The dataset contains:
- 60,000 stereo pair synthetic RGB images from a head mounted camera at 1280x720 pixel resolution.
- SMPL-H pose and identity parameters for each stereo pair.
- 3D joint locations in world and camera space for each image.
- 2D joint locations in image space for each image.
- Camera parameters for each image.
The license terms for the MANO dataset and parts of the AMASS dataset prevent redistribution.
As such, we include names and indices for these poses in the dataset we distribute, but not the pose parameters themselves.
For simplicity, we provide a script to download the MANO, AMASS and SynthEgo datasets and splice in the relevant pose parameters automatically.
You will need to sign up for MANO and AMASS and provide the relevant credentials when prompted by the script.

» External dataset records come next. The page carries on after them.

Ta 1.506 0.869 17.925
Ta 4.52 0.874 17.933
Ta 3.006 3.481 17.928
Ta 6.02 3.479 17.94
Ta 9.025 3.479 17.931
Ta 4.505 6.092 17.932
Ta 7.519 6.097 17.937
Ta 10.528 6.099 17.938
Ta 7.529 0.87 17.952
N 3.01 1.752 19.336
N 4.509 4.35 19.33
N 10.524 4.35 19.329
N 5.996 6.961 19.326
N 9.029 6.968 19.341
N 12.026 6.966 19.336
N 6.016 1.74 19.375
N 9.036 1.744 19.352
N 7.52 4.354 19.351

A periodic cell (HMo26N36Si52Ta27), relaxed in r2SCAN with the first 30 atoms held:
142
Lattice="9.0347 0 0 4.4959 7.8367 0 0.5034 -0.3891 24.8409" pbc="T T T"
Ta 1.524 0.861 20.766
Ta 4.496 0.863 20.803
Ta 2.999 3.505 20.783
Ta 9.02 3.482 20.843
Ta 4.472 6.081 20.781
Ta 7.511 6.122 20.767
Ta 10.539 6.083 20.791
Ta 7.519 0.87 20.866
Ta 6.007 3.479 20.857
N 9.16 1.657 22.003
N 10.509 4.342 21.984
N 4.483 4.357 21.986
N 7.504 4.51 22
N 12.018 6.946 21.991
N 2.969 1.717 22.114
N 5.902 1.678 22.077
N 5.995 6.963 22.062
N 8.972 6.95 22.118
Mo 2.975 -0.02 23.654
Si 9.589 1.343 23.716
Si 7.448 5.036 23.714
Si 5.285 6.551 23.707
Si 5.327 1.342 23.775
Si 2.987 2.552 23.764
Si 9.707 6.548 23.767
Mo 9.79 3.927 23.936
Mo 7.496 -0.088 23.971
Mo 5.165 3.935 23.969
Si 11.974 5.192 24.121
Si 7.537 2.621 24.21
Si 3.569 1.007 1.244
Si 5.872 7.573 1.182
Si 8.127 0.99 1.304
Mo 5.834 2.319 1.347
Mo 10.377 2.329 1.272
Si 3.603 3.631 1.304
Si 5.821 4.968 1.303
Mo 8.104 6.255 1.272
Si 10.359 7.568 1.304
Si 8.139 3.654 1.407
Si 10.343 4.929 1.35
Mo 12.632 6.256 1.354
Si 2.447 2.969 3.546
Si 9.21 6.897 3.543
Mo 2.471 0.372 3.551
Mo 6.986 0.38 3.577
Si 4.728 1.68 3.58
Si 9.264 1.68 3.553
Si 6.961 2.973 3.585
Mo 4.723 4.285 3.579
Mo 9.239 4.293 3.58
Si 6.987 5.615 3.552
Si 11.516 5.612 3.569
Si 4.707 6.901 3.569
Si 3.577 1.016 5.82
Si 8.102 1.019 5.829
Mo 5.851 2.33 5.84
Mo 10.366 2.333 5.826
Si 3.601 3.65 5.825
Si 8.123 3.645 5.836
Si 5.831 4.939 5.825
Si 10.36 4.942 5.841
Mo 8.106 6.251 5.824
Mo 12.619 6.257 5.834
Si 5.848 7.567 5.826
Si 10.374 7.566 5.827
Mo 2.463 0.366 8.092
Mo 6.992 0.372 8.114
Si 4.718 1.698 8.089
Si 9.239 1.671 8.104
Si 2.433 2.967 8.073
Si 6.975 2.994 8.093
Mo 4.71 4.312 8.091
Mo 9.241 4.294 8.105
Si 6.996 5.614 8.062
Si 11.505 5.604 8.138
Si 4.704 6.903 8.118
Si 9.234 6.901 8.065
Mo 5.811 2.418 10.249
Si 5.726 -0.132 10.293
Si 3.549 1.057 10.333
Mo 10.352 2.296 10.336
Si 3.513 3.558 10.291
Si 5.957 4.965 10.274
Mo 12.655 6.216 10.333
Mo 8.113 6.274 10.334
Si 8.066 1.139 10.45
Si 8.131 3.642 10.351
Si 10.42 4.831 10.389
Si 5.845 7.542 10.394
H 7.326 6.885 11.802
Si 4.621 4.464 12.089
Si 6.406 1.145 12.259
Mo 10.724 6.396 12.292
Mo 8.794 -0.032 12.594
Si 8.27 5.611 12.653
Si 10.569 2.608 12.841
N 10.53 4.222 13.734
N 6.016 1.706 13.836
N 2.849 1.831 13.787
N 9.137 1.786 13.765
N 4.536 4.354 13.795
N 7.593 4.457 13.755
N 9.055 6.844 13.766
N 5.91 6.992 13.827
N 11.991 6.919 13.902
Ta 4.465 0.873 15.002
Ta 6.044 3.478 15.013
Ta 1.498 0.831 15.076
Ta 7.558 0.904 15.095
Ta 3.042 3.485 15.062
Ta 8.991 3.509 15.065
Ta 10.53 6.038 15.111
Ta 4.514 6.084 15.075
Ta 7.472 6.141 15.088
N 3.016 1.739 16.515
N 6.014 1.732 16.499
N 9.023 1.737 16.549
N 4.531 4.345 16.507
N 10.524 4.339 16.52
N 7.517 4.362 16.51
N 9.017 6.975 16.508
N 12.024 6.978 16.55
N 5.986 6.96 16.553
Ta 1.501 0.871 17.936
Ta 4.515 0.871 17.922
Ta 3.008 3.477 17.925
Ta 6.015 3.478 17.929
Ta 9.019 3.479 17.943
Ta 4.495 6.09 17.936
Ta 7.508 6.095 17.936
Ta 10.519 6.098 17.944
Ta 7.52 0.871 17.957
N 3.011 1.752 19.335
N 4.507 4.347 19.327
N 10.523 4.349 19.332
N 5.991 6.96 19.328
N 9.023 6.968 19.34
N 12.021 6.965 19.339
N 6.009 1.741 19.371
N 9.031 1.743 19.357
N 7.513 4.355 19.35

The only requirements for the script are numpy and wget, otherwise simply run python download_dataset.py
from the command line.
You can download the dataset in parts (3GB each) directly from the following links, though this is not recommended:
Once extracted, the dataset contains files for each sample of the form:
metadata_0000000_0000.json
img_L_0000000_0000.jpg
img_R_0000000_0000.jpg
Where the first number indicates the subject index from 0 to 6000, and the second number indicates the frame index from 0 to 10. The metadata files are structured as follows:
{
"pose": [ "52x3 array of SMPL-H thetas/pose parameters" ],
"translation": [ "3 element SMPL-H translation vector" ],
"identity": [ "10 element SMPL-H neutral beta vector" ],
"cameras": {
"camera_L": {
"world_to_camera": [ "4x4 extrinsic matrix" ],
"camera_to_image": [ "3x3 intrinsic matrix" ],
"resolution": [1280, 720]
},
"camera_R": { "as for camera_L" },
},
"landmarks": {
"3D_world": [ "54x3 joint locations in world space" ],
"3D_camera_L": [ "54x3 joint locations in camera space for camera_L" ],
"2D_camera_L": [ "54x2 joint locations in image space for camera_L" ],
"3D_camera_R": [ "54x3 joint locations in camera space for camera_R" ],
"2D_camera_R": [ "54x2 joint locations in image space for camera_R" ],
}
}
If you use the SynthEgo Dataset your research, please cite the following paper:
@inproceedings{cuevas2024simpleego,
title={{SimpleEgo}: Predicting probabilistic body pose from egocentric cameras},
author={Cuevas-Velasquez, Hanz and Hewitt, Charlie and Aliakbarian, Sadegh and Baltru{\v{s}}aitis, Tadas},
booktitle={2024 International Conference on 3D Vision (3DV)},
pages={1446--1455},
year={2024},
organization={IEEE}
}